INVESTIGADORES
GOLLUSCIO lucia Angela
congresos y reuniones científicas
Título:
Collaborative fieldwork without a speaking community: the case of extremely endangered languages
Autor/es:
GOLLUSCIO LUCÍA
Reunión:
Workshop; Documentation of Endangered Languages (Dobes) Program Workshop; 2009
Institución organizadora:
Max Planck Institute for Psycholinguistics
Resumen:
Field researchers all agree on the positive results of cooperative fieldwork with a speaking community. In this paper, I focus on a less explored and often overlooked collaborative fieldwork relationship: that weaved between linguists and key consultants when documenting a dying language without a territorially-based community.

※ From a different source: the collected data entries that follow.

Learned estimates of DFT results for materials that may not exist:

At the ML-r²SCAN+rVV10 level, the titanium nitride (001)/potassium tantalate (110) interface (remark: this method failed a lab check) shows a work of separation of 0.94 J/m².

At the ML-DFT-HSE06 level, the (100) surface of InGa7O12 [P-1] (from the bulk band edges) shows an ionization energy of 8.88 eV.

According to ML-r²SCAN+rVV10, a-Ti0.49La0.42Te0.09Ox (remark: a learned potential made the glass) has a density of 5.23 g/cm³.

At the ML-DFT-r2SCAN level, Zr3AuPt2ZnAl2 [Amm2] shows a plasma frequency of 3.15 eV.

At the ML-r²SCAN+rVV10 level, a-Ta–La–H (57 at.% Ta, 36 at.% La and 7 at.% H, density 2.860 g/cm³) (remark: a learned potential made the glass) shows a Young's modulus of 89 GPa.

According to ML-DFT-r2SCAN, Ti4TaSc5 [P4/mmm] has an estimated band gap of 0.00 eV.

According to ML-r²SCAN+rVV10 with HSE06 band edges, the sodium (110)/beryllium oxide (11−20) interface has an electron barrier of 3.53 eV.

At the ML-DFT-r2SCAN level, HoNi4O8 (0001) [R-3m, no. 166] (remark: 4f levels left out) shows an ionization energy of 3.05 eV.

At the ML-DFT-r2SCAN level, Ag2Sn [Fm-3m, no. 225] shows a bulk modulus of 75 GPa.

At the ML-DFT-r2SCAN level, GaHf2NbO8 (010) [Immm, no. 71] shows an ionization energy of 7.67 eV.

At the ML-DFT-r2SCAN level, Ag2GaInTe4 (121) [I-4, no. 82] shows a surface energy of 0.35 J/m2.

According to ML-r²SCAN+rVV10, BaLaAuS3 [Pnma] (remark: without LO-TO splitting) has a highest zone-center phonon frequency of 299 cm-1.

According to ML-r²SCAN+rVV10 with HSE06 band edges, the silica (001) [P43212]/tetragonal CuBSe2 (101) heterojunction has a valence offset (film less substrate) of -3.75 eV.

At the ML-r²SCAN+rVV10, without spin-orbit coupling, over all directions level, BaCu4O10Se3Te [P21/m, no. 11] shows a mean electron effective mass of 5.0 m_e.

At the ML-r²SCAN+U level, indium arsenate (11-1) [P21/c, no. 14] shows an ionization energy of 8.14 eV.

At the ML-DFT-HSE06 level, Ca2N4SbSc (111) [P2/c, no. 13] (from the bulk band edges) shows an ionization energy of 4.17 eV.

These few speakers have often experienced diaspora and their invisibilization as migrants in large cities.The paper presents the results of a DoBeS-rooted field research on Vilela, an extremely endangered South American language. I focus on the retelling, recording, transcribing, translating, and annotating of a Vilela story of origin with the two elderly speakers located within the framework of the Chaco Languages DoBeS Project. This narrative, the only available piece of discourse of lenght in Vilela, was collected, transcribed (with a Spanish-oriented orthography) and not always reliably translated by a White physician in Chaco, 1889 (Llamas 1910).After describing the methodology, I examine the linguistic findings of this two-year fieldwork. In particular, I analize some phonetic-phonological features that are absent in Lozano (1970); the links of the lexicon with contemporary Vilela and new lexicon; some basic vocabulary, morphological markers and word formation resources (reduplication, nominal incorporation) that are also present in Machoni's Lule and Tonocote grammar (1732); as well as some verb sequencing and clause combination strategies. This joint research has also enabled us to better understand the fragility of Vilela's current situation in light of the painful history of these people, as poetically narrated in this story. Finally, it highlights the scientific role that the last speakers play in contributing to the knowledge of their language, the population movements, and linguistic contact in a multicultural and muntilingual area.